#### [WHAT TO DO]
1. Which people, places, public bodies and mythical figures are named in the article about Justin Hurst? List each one once.
2. In what year did the writer of the article about Justin Hurst run for mayor?

#### [PAGE EXTRACT]
►
I started to title this article about my son Justin Hurst’s magnificent recent second place victory in his triumphant return to the Springfield City Council as some version of the mythical story of the Phoenix rising up from the ashes.
But such an artificial description of how my son rose from defeat in the last mayor’s race two years ago to a resounding victory that brought him back to the Springfield City Council and positioned him to launch a future mayoral challenge seemed too trite to me primarily because I never viewed incumbent Mayor Domenic Sarno’s relatively narrow victory as a loss for Justin.
I was extremely proud of how Justin conducted himself in the mayor’s race. He was fearless. He raised issues that no other Black candidate for any office dared to raise (or for that matter, any White candidate). He went straight at the status quo that some of us had been fighting against for years, a status quo so rigid and self-entitled that as a body, it still doesn’t understand that its time is gradually, but recently more rapidly, coming to an end with the transition of Springfield to a significant minority majority and the emergence of fearless leaders like Justin, who, by the way, I think stands out among them all.
I think I’m uniquely qualified to make that judgment as one who has been in the fight from the time I returned to Springfield from college in 1968 and ran for mayor in 1969. And to the frustration of some of my detractors, I never quit the fight because I have always believed that quitting is the only certain way to lose. Which is why I was hopeful but uncertain that Justin had recovered from some of the more stressful aspects of his run for mayor enough to stay in the fight for the future of Springfield.
It’s not easy to learn the hard way that many of your own are so psychologically enslaved by a corrupt White system that even as they cheer you on, they go into hiding when the real fight starts. And to learn that some of your own have actually crossed over and sold out and have become more dangerous to the progress you’ve struggled for than the worst members of the White status quo. An ever-present reality to me but a shock, I’m sure, to a relative political newcomer like Justin who had never felt such a betrayal by his own so up close.
◄
#### [EXTRACTED RECORDS]
►
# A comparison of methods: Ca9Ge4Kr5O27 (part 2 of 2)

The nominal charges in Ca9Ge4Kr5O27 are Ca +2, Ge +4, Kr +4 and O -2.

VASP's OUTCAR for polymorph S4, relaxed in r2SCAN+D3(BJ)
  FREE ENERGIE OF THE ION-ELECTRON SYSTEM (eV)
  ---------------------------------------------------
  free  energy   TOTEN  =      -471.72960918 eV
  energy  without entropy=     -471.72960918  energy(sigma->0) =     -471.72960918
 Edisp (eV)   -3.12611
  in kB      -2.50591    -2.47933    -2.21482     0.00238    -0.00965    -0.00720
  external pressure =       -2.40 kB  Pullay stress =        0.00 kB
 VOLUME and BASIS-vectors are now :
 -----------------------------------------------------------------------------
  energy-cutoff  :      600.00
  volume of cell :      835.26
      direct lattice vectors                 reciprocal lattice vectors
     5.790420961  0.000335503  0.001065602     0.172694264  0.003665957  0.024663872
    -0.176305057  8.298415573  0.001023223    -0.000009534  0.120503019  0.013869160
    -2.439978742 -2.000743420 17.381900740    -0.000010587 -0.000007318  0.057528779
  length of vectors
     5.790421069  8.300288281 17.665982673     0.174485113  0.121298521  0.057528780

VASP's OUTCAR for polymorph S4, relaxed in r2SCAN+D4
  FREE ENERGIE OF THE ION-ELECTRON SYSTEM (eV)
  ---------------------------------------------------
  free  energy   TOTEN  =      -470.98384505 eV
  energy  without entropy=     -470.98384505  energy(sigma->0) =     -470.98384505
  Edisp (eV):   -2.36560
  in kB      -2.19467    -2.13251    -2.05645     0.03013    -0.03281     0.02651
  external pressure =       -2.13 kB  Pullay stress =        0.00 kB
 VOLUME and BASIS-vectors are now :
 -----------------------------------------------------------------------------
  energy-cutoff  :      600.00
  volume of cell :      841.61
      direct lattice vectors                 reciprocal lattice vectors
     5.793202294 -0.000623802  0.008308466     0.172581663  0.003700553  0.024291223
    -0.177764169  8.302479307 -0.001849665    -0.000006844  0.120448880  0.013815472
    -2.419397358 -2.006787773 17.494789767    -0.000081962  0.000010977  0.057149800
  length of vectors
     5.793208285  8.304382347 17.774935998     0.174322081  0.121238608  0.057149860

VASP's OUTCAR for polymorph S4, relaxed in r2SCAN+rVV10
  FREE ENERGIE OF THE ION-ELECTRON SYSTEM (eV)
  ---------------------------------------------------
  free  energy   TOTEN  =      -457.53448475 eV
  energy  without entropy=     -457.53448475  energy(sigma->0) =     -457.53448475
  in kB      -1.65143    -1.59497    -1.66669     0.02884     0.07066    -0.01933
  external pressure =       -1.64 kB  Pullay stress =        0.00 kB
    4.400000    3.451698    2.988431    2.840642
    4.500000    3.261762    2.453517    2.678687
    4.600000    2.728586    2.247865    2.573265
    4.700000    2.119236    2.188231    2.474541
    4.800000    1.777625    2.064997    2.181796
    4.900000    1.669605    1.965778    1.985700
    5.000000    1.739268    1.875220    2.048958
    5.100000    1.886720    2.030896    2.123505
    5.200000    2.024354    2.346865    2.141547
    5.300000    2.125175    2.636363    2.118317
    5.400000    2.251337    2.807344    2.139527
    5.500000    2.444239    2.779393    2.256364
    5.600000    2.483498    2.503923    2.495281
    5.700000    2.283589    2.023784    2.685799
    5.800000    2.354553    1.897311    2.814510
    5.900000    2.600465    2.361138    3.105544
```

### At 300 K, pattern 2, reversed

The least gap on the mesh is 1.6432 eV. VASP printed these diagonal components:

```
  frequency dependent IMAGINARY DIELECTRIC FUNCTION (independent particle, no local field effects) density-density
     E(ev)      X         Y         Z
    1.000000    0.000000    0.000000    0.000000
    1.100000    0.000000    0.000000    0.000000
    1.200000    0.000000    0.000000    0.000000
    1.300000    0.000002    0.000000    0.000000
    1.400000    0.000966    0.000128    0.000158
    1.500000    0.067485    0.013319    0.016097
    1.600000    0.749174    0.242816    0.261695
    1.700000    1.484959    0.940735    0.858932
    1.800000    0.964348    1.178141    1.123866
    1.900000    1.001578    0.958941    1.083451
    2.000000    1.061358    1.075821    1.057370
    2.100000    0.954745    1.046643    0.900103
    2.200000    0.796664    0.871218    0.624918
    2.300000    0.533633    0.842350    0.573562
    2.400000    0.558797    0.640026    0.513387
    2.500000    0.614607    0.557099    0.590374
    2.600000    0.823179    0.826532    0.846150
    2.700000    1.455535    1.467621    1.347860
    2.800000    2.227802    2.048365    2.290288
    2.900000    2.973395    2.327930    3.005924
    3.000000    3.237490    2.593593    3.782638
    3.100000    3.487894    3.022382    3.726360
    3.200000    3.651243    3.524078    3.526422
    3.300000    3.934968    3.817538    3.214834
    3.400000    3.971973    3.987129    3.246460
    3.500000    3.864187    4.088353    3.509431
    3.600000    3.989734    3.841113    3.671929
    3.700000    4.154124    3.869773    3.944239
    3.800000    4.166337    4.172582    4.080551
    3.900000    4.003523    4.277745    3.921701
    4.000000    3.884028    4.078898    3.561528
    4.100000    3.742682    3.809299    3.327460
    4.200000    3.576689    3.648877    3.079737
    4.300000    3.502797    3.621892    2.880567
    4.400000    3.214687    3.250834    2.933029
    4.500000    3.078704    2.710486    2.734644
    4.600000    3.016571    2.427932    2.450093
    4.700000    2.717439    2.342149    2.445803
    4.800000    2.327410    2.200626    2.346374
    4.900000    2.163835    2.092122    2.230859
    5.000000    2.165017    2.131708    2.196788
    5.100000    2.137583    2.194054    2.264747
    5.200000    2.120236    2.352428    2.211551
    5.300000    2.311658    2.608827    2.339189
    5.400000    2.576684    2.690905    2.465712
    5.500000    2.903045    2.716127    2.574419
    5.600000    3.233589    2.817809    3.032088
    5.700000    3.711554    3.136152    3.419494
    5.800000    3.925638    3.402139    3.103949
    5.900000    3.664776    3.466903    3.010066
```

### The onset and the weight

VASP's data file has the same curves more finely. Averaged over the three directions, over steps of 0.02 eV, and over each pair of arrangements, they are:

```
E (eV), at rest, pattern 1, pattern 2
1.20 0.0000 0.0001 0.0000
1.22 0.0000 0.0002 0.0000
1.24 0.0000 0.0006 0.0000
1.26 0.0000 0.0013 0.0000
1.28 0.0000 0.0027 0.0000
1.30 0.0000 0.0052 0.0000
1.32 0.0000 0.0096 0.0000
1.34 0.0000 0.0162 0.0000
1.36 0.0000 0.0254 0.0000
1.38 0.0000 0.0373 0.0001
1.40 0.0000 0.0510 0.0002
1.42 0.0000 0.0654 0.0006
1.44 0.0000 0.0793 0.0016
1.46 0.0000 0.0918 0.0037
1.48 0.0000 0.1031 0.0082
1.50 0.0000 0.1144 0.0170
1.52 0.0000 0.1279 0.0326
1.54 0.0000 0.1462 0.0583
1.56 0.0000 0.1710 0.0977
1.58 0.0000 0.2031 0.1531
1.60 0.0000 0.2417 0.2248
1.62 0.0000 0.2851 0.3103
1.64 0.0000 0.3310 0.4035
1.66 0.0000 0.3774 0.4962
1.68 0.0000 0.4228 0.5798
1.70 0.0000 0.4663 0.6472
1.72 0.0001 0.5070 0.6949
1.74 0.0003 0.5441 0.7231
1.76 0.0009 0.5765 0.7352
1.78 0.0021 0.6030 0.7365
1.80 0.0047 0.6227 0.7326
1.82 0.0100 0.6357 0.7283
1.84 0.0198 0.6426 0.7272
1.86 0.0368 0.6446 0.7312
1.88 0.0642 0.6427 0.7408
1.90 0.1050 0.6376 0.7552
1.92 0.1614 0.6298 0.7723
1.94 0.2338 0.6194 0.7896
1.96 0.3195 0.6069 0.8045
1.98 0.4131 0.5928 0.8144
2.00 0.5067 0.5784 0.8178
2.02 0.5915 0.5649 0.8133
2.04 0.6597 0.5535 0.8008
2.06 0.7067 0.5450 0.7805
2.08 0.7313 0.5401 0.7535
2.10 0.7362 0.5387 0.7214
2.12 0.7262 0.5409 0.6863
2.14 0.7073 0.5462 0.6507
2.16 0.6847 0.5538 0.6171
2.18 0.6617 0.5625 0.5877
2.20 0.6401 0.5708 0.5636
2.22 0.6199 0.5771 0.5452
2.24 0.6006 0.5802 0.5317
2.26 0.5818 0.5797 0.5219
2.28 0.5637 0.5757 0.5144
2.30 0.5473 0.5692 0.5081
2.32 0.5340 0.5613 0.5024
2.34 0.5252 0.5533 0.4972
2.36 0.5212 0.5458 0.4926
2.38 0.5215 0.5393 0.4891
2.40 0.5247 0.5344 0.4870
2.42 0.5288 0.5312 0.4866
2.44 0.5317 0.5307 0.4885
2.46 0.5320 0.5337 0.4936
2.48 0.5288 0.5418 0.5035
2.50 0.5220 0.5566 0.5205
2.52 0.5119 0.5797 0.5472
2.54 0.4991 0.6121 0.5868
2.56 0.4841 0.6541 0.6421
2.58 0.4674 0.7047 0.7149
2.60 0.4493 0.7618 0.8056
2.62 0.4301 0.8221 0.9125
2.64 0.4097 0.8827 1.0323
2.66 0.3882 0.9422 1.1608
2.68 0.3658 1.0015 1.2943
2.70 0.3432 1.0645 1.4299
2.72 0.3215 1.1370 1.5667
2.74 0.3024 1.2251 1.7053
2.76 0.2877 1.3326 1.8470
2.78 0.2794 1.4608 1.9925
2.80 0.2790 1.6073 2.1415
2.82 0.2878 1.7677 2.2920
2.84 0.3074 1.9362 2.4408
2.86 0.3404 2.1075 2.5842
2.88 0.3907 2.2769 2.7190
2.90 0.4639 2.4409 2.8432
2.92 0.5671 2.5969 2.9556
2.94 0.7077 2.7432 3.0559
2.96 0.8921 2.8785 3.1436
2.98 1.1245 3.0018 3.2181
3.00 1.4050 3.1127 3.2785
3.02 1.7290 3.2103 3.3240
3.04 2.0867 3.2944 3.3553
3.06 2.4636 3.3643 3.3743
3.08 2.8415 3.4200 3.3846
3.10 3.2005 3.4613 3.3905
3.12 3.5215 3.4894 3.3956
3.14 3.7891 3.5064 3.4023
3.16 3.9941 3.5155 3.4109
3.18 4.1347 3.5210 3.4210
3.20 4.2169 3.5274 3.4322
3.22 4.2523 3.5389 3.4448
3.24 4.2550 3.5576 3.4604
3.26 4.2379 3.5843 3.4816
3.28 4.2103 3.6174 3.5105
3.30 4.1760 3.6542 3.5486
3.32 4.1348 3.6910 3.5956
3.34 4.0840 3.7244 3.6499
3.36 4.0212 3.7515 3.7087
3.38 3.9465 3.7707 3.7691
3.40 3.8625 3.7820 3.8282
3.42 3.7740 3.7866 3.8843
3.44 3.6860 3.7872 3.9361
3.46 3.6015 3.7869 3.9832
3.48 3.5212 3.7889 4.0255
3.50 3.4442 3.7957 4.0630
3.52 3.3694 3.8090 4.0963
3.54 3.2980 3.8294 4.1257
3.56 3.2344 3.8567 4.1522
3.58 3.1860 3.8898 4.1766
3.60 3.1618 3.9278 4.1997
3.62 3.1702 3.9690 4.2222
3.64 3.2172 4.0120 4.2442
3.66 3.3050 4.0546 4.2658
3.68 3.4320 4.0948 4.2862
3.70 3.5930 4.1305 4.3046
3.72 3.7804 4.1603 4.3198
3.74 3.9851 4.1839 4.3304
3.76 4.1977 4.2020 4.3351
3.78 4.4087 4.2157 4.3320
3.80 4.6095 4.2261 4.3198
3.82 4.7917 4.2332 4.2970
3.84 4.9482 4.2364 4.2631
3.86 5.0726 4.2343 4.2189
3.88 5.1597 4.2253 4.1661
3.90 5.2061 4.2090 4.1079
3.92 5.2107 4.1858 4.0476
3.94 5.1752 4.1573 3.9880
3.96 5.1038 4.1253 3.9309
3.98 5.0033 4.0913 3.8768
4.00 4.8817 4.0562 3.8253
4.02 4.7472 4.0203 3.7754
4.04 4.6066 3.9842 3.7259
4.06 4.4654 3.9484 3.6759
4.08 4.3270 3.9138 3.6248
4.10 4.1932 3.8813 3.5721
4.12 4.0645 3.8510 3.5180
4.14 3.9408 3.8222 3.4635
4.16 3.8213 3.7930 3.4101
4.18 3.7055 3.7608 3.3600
◄
#### [ANSWERS GIVEN]
1. Justin Hurst, Springfield City Council, the Phoenix, Springfield, Domenic Sarno

2. 1969